Problem statement - In the listing below, find the line containing "132.0 degrees |" and the line containing "gap 0.51 eV |". Repeat exactly those two lines and every line between them, nothing more.

Information shown -

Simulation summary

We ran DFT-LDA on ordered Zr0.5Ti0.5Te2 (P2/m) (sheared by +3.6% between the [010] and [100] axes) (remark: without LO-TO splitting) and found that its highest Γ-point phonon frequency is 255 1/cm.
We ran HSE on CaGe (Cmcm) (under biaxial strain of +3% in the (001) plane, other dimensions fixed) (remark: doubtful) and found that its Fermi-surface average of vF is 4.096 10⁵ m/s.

---

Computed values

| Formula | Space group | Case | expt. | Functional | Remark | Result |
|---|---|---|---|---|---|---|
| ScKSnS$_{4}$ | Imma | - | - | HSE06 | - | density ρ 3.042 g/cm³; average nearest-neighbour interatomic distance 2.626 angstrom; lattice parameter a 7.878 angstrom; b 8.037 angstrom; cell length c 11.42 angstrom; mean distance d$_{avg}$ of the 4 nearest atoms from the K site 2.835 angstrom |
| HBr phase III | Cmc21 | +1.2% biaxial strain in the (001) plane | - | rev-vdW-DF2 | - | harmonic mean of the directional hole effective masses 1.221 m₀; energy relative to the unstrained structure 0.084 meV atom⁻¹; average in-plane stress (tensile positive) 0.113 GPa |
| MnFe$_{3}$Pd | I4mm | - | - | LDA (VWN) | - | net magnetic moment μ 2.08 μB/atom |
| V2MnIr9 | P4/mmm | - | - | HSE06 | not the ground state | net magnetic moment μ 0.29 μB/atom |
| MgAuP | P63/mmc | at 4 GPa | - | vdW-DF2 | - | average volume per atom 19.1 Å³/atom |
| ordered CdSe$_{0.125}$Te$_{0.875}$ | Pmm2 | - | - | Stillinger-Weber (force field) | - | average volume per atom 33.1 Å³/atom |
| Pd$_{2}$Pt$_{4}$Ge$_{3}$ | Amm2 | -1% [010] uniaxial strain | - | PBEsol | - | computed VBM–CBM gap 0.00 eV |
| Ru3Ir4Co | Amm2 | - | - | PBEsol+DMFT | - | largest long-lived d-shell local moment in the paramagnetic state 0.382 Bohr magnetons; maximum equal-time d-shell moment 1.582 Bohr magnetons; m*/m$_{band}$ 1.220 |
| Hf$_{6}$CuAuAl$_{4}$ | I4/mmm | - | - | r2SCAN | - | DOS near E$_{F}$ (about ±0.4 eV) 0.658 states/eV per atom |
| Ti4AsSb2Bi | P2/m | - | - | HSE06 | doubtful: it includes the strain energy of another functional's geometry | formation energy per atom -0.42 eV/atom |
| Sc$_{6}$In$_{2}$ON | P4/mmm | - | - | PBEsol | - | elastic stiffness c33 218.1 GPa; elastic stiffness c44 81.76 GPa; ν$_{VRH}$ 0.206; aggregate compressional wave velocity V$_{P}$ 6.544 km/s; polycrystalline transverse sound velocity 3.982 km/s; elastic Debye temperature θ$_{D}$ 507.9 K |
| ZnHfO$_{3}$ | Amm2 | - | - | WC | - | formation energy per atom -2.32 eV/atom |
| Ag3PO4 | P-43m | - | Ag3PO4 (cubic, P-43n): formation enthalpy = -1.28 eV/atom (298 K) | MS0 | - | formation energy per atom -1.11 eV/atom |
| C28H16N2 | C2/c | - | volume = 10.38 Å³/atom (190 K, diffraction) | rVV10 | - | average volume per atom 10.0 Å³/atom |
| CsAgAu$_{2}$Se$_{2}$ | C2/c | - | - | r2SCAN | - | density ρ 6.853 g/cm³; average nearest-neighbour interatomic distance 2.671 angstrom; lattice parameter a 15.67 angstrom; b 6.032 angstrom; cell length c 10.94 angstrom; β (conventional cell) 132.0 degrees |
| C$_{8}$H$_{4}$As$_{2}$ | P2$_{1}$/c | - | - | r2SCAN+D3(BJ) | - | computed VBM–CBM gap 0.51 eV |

==

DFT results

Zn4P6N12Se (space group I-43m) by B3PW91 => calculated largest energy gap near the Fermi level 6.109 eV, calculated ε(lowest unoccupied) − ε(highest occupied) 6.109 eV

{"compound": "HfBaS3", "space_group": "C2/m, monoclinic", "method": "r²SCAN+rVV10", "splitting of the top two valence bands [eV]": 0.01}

Solution to this problem -
| CsAgAu$_{2}$Se$_{2}$ | C2/c | - | - | r2SCAN | - | density ρ 6.853 g/cm³; average nearest-neighbour interatomic distance 2.671 angstrom; lattice parameter a 15.67 angstrom; b 6.032 angstrom; cell length c 10.94 angstrom; β (conventional cell) 132.0 degrees |
| C$_{8}$H$_{4}$As$_{2}$ | P2$_{1}$/c | - | - | r2SCAN+D3(BJ) | - | computed VBM–CBM gap 0.51 eV |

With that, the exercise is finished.